EC aid rules threaten regional airports

By Doug Newhouse |


The Assembly of European Regions (AER) and ACI EUROPE have denounced the European Commission’s proposed new Guidelines on State aid to airports and airlines.

 

 

Both organisations claim that these new Commission guidelines are “explicitly seeking to curb the public financing of airport infrastructure”, forcing national, regional and local authorities to inevitably have to comply with more constraining rules. These would limit their ability to invest in the development of new or existing airport infrastructure (investment aid) in addition to the financing of day-to-day operations of smaller airports (operating aid).

 

Both AER and ACI EUROPE say they are in favour of promoting fair competition and efficiency in public financing and attracting more private investment is a legitimate goal. But they claim to be “extremely concerned” with some of the Commission’s proposals, which they say will affect regional airports in particular.

 

Under the Commission’s new proposed guidelines and following a 10-year transitional period, regional airports with more than 200,000 passengers a year will no longer be able to receive public operating aid. AER and ACI EUROPE say that instead, they will have to raise their passenger and airline fees to fully cover their costs.

 

Not surprisingly, both organisations say that such a proposal displays ignorance as to the economic realities of the airport business, considering full cost recovery through user charges is already unobtainable due to the extremely high capital intensity and fixed costs. They argue rightly that this is most pronounced at smaller airports, where economics dictates that these costs need to be covered by revenues from fewer airlines and a much smaller number of passengers.

 

Olivier Jankovec, Director General ACI EUROPE.

 

POTENTIALLY SEVERE DAMAGE

Both AER and ACI say that if these proposals are approved, then there will be a loss of air services, decreasing connectivity, or even potential airport closures.

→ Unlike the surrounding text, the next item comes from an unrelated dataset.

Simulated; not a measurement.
{"material": "amorphous In₂O₃", "defect": "Y in place of In", "method": "These results are calculated by density functional theory, in the hybrid HSE06 unless a key names another functional. The film is modelled by 6 periodic cells, with no surface, which were chosen from 8 for a low energy and a wide gap. First the learned potential PET-MAD-S 1.6 quenched them from the melt at about 60 K/ps, with springs to keep hot anions from pairing. r²SCAN then aged each by keeping whichever of over 100 local disturbances lowered it, and r²SCAN+rVV10 relaxed it to zero stress. Plain r²SCAN then relaxed its atoms once more. Each site is a random In atom of a cell. The film only relaxes about the defect, and isn't melted or annealed with it, so an impurity that was there during growth may be bonded otherwise. Our plane-wave PAW DFT code relaxed each charge at fixed volume and spin, first in r²SCAN (500 eV) from distorted starts and from the neighbouring charges' structures, and then in HSE06 (450 eV) from the best of those, at the k-point (¼, ¼, ¼), with Γ too for the band edges. Spin–orbit coupling and zero-point motion are left out. Charged cells have Kumagai and Oba's correction, and vertical levels that of Gake et al., both in our own code, with the film's dielectric constants from perturbation theory in r²SCAN, at Γ in one to three of its cells.", "known_error": "In our tests, mostly on vacancies, H and main-group guests in oxides and nitrides, a site's thermodynamic level in HSE06 moved by 0.05 eV in VASP at the same structures (root mean square), by 0.2 in a cell four times as large, and by 0.2 with 60% more starts, which moved a mean of six sites by 0.1. Most hardly moved, and a few by 1 eV or more. Those starts moved HSE06's vertical levels by 0.4 eV, and formation energies in both HSE06 and r²SCAN by 0.2, apart from two sites in Si₃N₄. Where we compared them, HSE06's gaps of such cells lay from about 1.5 eV under measured ones (SiO₂ and AlN) to about 1 over (Nb₂O₅), so whether a level near an edge is in a real film's gap isn't settled.", "check_against_measurements": "In HSE06, eleven vertical levels in amorphous oxides were 0.9 eV from measured absorption, photoemission and detrapping energies (root mean square), which misses our bar of 0.6, though an absorption also has the attraction that these leave out. The error in a change was 1.2 eV, against 2.1 for predicting none. HSE06's thermodynamic levels in two silicate glasses failed against redox potentials in melts: under 80% of pairs were in order, and changes were worse than predicting none. A melt compensates each charge and these cells don't, and the errors follow the defect's charge, by about 1 eV for each unit.", "definitions": "A level is the Fermi level at which two relaxed charges are equal in energy, whatever barrier lies between them. A vertical level keeps the atoms of its first charge, and has no attraction between electron and hole. Each method's edges are its own highest filled and lowest empty levels of the same cell with nothing added. They can be tail states, and they and the film's own traps can lie on the miscoordinated atoms that a fast quench leaves. U is the level at which a charge gains an electron less that at which it loses one. It is given only at sites where every carrier is on or beside the defect, and the spin on the Y changes in both steps with no bond between anions made or broken, so its mean needn't be the difference of the mean levels. A carrier counts as spread if under about half of it lies in a sphere of 15 atoms' volume. So small a cell can't hold a shallow, hydrogen-like state. A state with no unpaired electron is spin-restricted. Each method has its own state of each charge, which is the lowest that it found, except that one with a spread carrier has to be 0.7 eV lower to count, and one with a carrier trapped elsewhere 0.5 eV. Charges that weren't tried can be lower, as the film itself can trap further carriers. A bond is any contact within 0.45 Å of the covalent radii's sum that no third atom bridges at over 80°. Formation energies have the Fermi level at the method's own valence edge, and exchange atoms with hcp Y and tetragonal In. They leave out what the glass itself gained, where undoing the defect shows a gain. If the Y held all the change, its formal valence would be the charge plus 3. An atom's spin or share is that in its Voronoi cell.", "charges_tried": ["+1", "0", "−1"], "site": "1 of 6", "place_angstrom": [9.63, 8.28, 7.76], "bonds_of_the_In_that_was_there_in_r2scan": "O at 2.12, O at 2.14, O at 2.17, O at 2.21, O at 2.25, O at 2.25 Å", "the_host_cells_atoms_by_number_of_bonds_in_r2scan": {"In": {"5": 13, "6": 28, "7": 1}, "O": {"3": 12, "4": 51}}, "structure_before_relaxing_made_from_the_r2scan_host": {"lattice_angstrom": [[11.032, 0.12, -0.12], [0.121, 11.403, -0.137], [-0.122, -0.139, 10.785]], "positions_angstrom": {"In1": [1.84, 6.7, 9.29], "In2": [9.65, 4.87, 6.31], "In3": [7.88, 2.33, 7.94], "In4": [6.54, 10.0, 7.52], "In5": [6.27, 4.1, 5.9], "In6": [9.14, 10.82, 5.7], "In7": [10.49, 5.0, 2.98], "In8": [1.48, 9.78, 8.03], "In9": [4.71, 3.44, 9.56], "In10": [9.07, 2.32, 4.21], "In11": [7.63, 8.54, 10.56], "In12": [1.3, 7.07, 5.53], "In13": [3.9, 9.38, 10.35], "In14": [7.4, 5.58, 8.67], "In15": [5.98, 8.79, 2.44], "In16": [9.4, 11.39, 9.0], "In17": [10.43, 6.89, 0.0], "In18": [6.09, 0.4, -0.04], "In19": [8.51, 10.86, 2.52], "In20": [4.2, 5.75, 4.13], "In21": [5.63, 0.68, 4.68], "In22": [3.38, 11.33, 2.55], "In23": [8.11, 2.72, 0.98], "In24": [0.84, 10.87, 4.02], "In25": [10.73, 3.53, 9.24], "In26": [0.56, 1.65, 6.93], "In27": [2.47, 4.25, 6.71], "In28": [9.64, 7.98, 3.02], "In29": [0.61, 9.61, 0.47], "In30": [5.18, 3.11, 2.17], "In31": [4.46, 6.92, 7.6], "In32": [0.08, 1.75, 1.26], "In33": [7.37, 5.61, 2.56], "In34": [3.83, 9.44, 5.34], "In35": [2.07, 2.82, 3.87], "In36": [2.38, 7.63, 2.38], "In37": [2.73, 0.99, 10.05], "In38": [7.23, 7.51, 5.22], "In39": [3.84, 1.33, 7.13], "In40": [2.28, 4.39, 0.65], "In41": [5.04, 6.34, 0.45], "O42": [11.32, 8.32, 9.04], "O43": [1.25, 2.34, 10.48], "O44": [8.19, 3.18, 5.94], "O45": [7.68, 1.35, 9.94], "O46": [2.03, 0.44, 7.96], "O47": [2.35, 4.81, 4.66], "O48": [10.49, 6.82, 6.45], "O49": [4.59, 5.3, 6.25], "O50": [3.22, 8.25, 8.75], "O51": [1.77, 9.74, 2.3], "O52": [2.76, 11.08, 4.61], "O53": [3.21, 3.07, 8.21], "O54": [5.43, 2.2, 6.05], "O55": [7.74, 0.29, 7.35], "O56": [4.25, 8.27, 1.21], "O57": [9.4, 1.28, 2.34], "O58": [3.17, 7.62, 4.33], "O59": [4.07, -0.02, 0.77], "O60": [2.27, 2.23, 5.83], "O61": [5.77, 9.8, 9.49], "O62": [5.76, 6.7, 9.25], "O63": [0.51, 6.91, 3.53], "O64": [2.31, 6.27, 7.27], "O65": [6.32, 3.76, 8.32], "O66": [4.71, 1.2, 9.24], "O67": [3.56, 5.47, -0.8], "O68": [9.75, 8.83, 0.98], "O69": [7.11, 10.25, 1.09], "O70": [8.75, 7.01, 9.4], "O71": [9.45, 6.16, 1.63], "O72": [8.15, 9.0, 6.35], "O73": [1.39, 7.55, 0.58], "O74": [6.29, 4.51, 0.84], "O75": [9.89, 3.36, 0.29], "O76": [3.86, 2.96, 0.55], "O77": [7.71, 0.51, 4.41], "O78": [5.44, 8.33, 6.4], "O79": [8.49, 3.82, 2.78], "O80": [10.48, 10.32, 7.35], "O81": [6.51, 1.6, 1.68], "O82": [0.45, 3.77, 7.38], "O83": [7.8, 9.0, 3.48], "O84": [1.85, 9.01, 6.16], "O85": [5.81, 4.33, 3.77], "O86": [10.61, 3.81, 4.65], "O87": [10.48, 0.92, 5.24], "O88": [7.49, 5.86, 6.55], "O89": [0.61, 5.17, 10.15], "O90": [10.02, 1.73, 8.23], "O91": [4.06, 1.83, 3.42], "O92": [5.01, 10.98, 6.34], "O93": [8.71, 6.36, 4.12], "O94": [8.34, 9.6, 8.96], "O95": [6.86, 7.3, 1.11], "O96": [2.03, 10.34, 10.03], "O97": [5.9, 6.99, 3.65], "O98": [10.11, 9.96, 3.85], "O99": [1.35, 1.07, 2.79], "O100": [1.04, 3.75, 2.24], "O101": [5.05, 10.3, 3.54], "O102": [3.52, 5.69, 2.01], "O103": [8.98, 4.29, 8.34], "O104": [10.66, 11.5, -0.05], "Y105": [9.63, 8.28, 7.76]}}, "gap_in_hse06_ev": 2.2, "gap_in_r2scan_ev": 1.18, "levels": [{"charges": "+1/0", "above_valence_edge_in_hse06_ev": 0.8, "below_conduction_edge_in_hse06_ev": 1.4, "above_valence_edge_in_r2scan_ev": 0.16, "notes_on_hse06": ["Here a carrier lies mainly on the film's atoms beyond the defect's first neighbours at charge +1, in a trap that the film has anyway or that the defect made."]}, {"charges": "0/−1", "above_valence_edge_in_hse06_ev": null, "below_conduction_edge_in_hse06_ev": null, "notes_on_hse06": ["Here there is no value, as a carrier is spread over the cell at charge −1."]}], "states_in_hse06": [{"charge": "+1", "unpaired_electrons": 1, "carriers": "some trapped elsewhere in the film", "lowest_of_the_charges_tried_at_fermi_levels": "below 0.80 eV", "formation_energy_in_r2scan_ev": -5.05, "correction_included_in_hse06_ev": 0.1, "bonds_of_the_added_Y": "O at 2.18, O at 2.22, O at 2.25, O at 2.29, O at 2.30, O at 2.31 Å", "atoms_with_most_spin": [{"atom": "O52", "spin": 0.75, "from_the_added_atom_angstrom": 5.5, "bonds": "In at 2.13, In at 2.21 Å"}, {"atom": "O84", "spin": 0.23, "from_the_added_atom_angstrom": 3.8, "bonds": "In at 2.06, In at 2.13, In at 2.18 Å"}], "other_minima": [{"uncorrected_energy_over_this_in_hse06_ev": 0.22, "unpaired_electrons": 1}, {"uncorrected_energy_over_this_in_hse06_ev": 0.59, "unpaired_electrons": 1, "carriers": "on or beside the defect"}], "unpaired_electrons_tried_in_either_method": [1], "starts": {"HSE06": 3, "r²SCAN": 15}, "largest_force_ev_per_angstrom": 0.035, "relaxed_positions_of_atoms_that_moved_over_0.15_angstrom": {"In23": [7.98, 2.97, 0.76], "In24": [0.56, 11.08, 3.72], "In30": [5.2, 2.97, 2.24], "In35": [1.67, 3.0, 4.0], "O48": [10.56, 6.71, 6.35], "O52": [2.34, 10.92, 4.89], "O57": [9.75, 1.0, 2.59], "O81": [6.65, 1.63, 1.62], "O91": [4.25, 1.59, 3.49], "O99": [1.49, 1.21, 2.79], "O101": [4.86, 10.21, 3.61]}}, {"charge": "0", "unpaired_electrons": 0, "lowest_of_the_charges_tried_at_fermi_levels": "above 0.80 eV", "formation_energy_in_r2scan_ev": -4.9, "bonds_of_the_added_Y": "O at 2.19, O at 2.20, O at 2.27, O at 2.30, O at 2.30, O at 2.30 Å", "unpaired_electrons_tried_in_either_method": [0], "starts": {"HSE06": 1, "r²SCAN": 7}, "largest_force_ev_per_angstrom": 0.012}, {"charge": "−1", "unpaired_electrons": 1, "carriers": "some spread over the cell", "bonds_of_the_added_Y": "O at 2.19, O at 2.20, O at 2.26, O at 2.29, O at 2.30, O at 2.30 Å", "atoms_with_most_spin": [{"atom": "In21", "spin": 0.02, "from_the_added_atom_angstrom": 6.4, "bonds": "O at 2.05, O at 2.10, O at 2.17, O at 2.22, O at 2.31 Å"}], "unpaired_electrons_tried_in_either_method": [1], "starts": {"HSE06": 2, "r²SCAN": 8}, "largest_force_ev_per_angstrom": 0.008}]}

This will result in disastrous consequences for the regional communities they serve and not the least tourism on top of basic transportation losses to remote regions in many instances.

 

Per Inge Bjerknes, Chairman of the AER Working Group on Regional Airports and Vice-Chairman of the County Council of Østfold (N) said: “For our Regions, there is no escaping the fact that airports are strategic public infrastructure and that they need to be treated as such. In particular, for peripheral and scarcely populated regions, the connectivity they afford is essential and unparalleled – it allows more than five million jobs across Europe and needs to be supported, not degraded. Part of these new State aid rules seem to show that the Commission is more concerned with fiscal austerity than promoting growth and jobs. They absolutely need to be reconsidered”.

 

Beyond regional airports, the Commission is also looking at prohibiting investment aid at larger airports. While these airports are usually able to self-finance their development, public aid can still be required for one-off landmark airport projects involving massive investment. The Commission proposal is in sharp contrast to the way airport development is being financed outside Europe in both developed and emerging economies. Public financing is an essential part of airport infrastructure development not only in the Gulf and Asia, but also in the United States.

 

 

Olivier Jankovec, Director General ACI EUROPE said: “These new rules – and in particular the 200,000 passenger threshold – risk condemning small regional airports to limit their development or to close down. They are also introducing limitations on public financing of airport development, which fly in the face of the airport capacity crunch brewing here in Europe – a move that would probably be considered foolhardy in the rest of the World. Clearly, these proposals have not been properly thought through in terms of their impact on our sector and beyond on the wider European economy.”

 

He added: “We fail to understand the overt discrimination these rules would introduce in favour of the competing rail sector, which gets an astonishing and unquestioned €32billion of public aid every year.”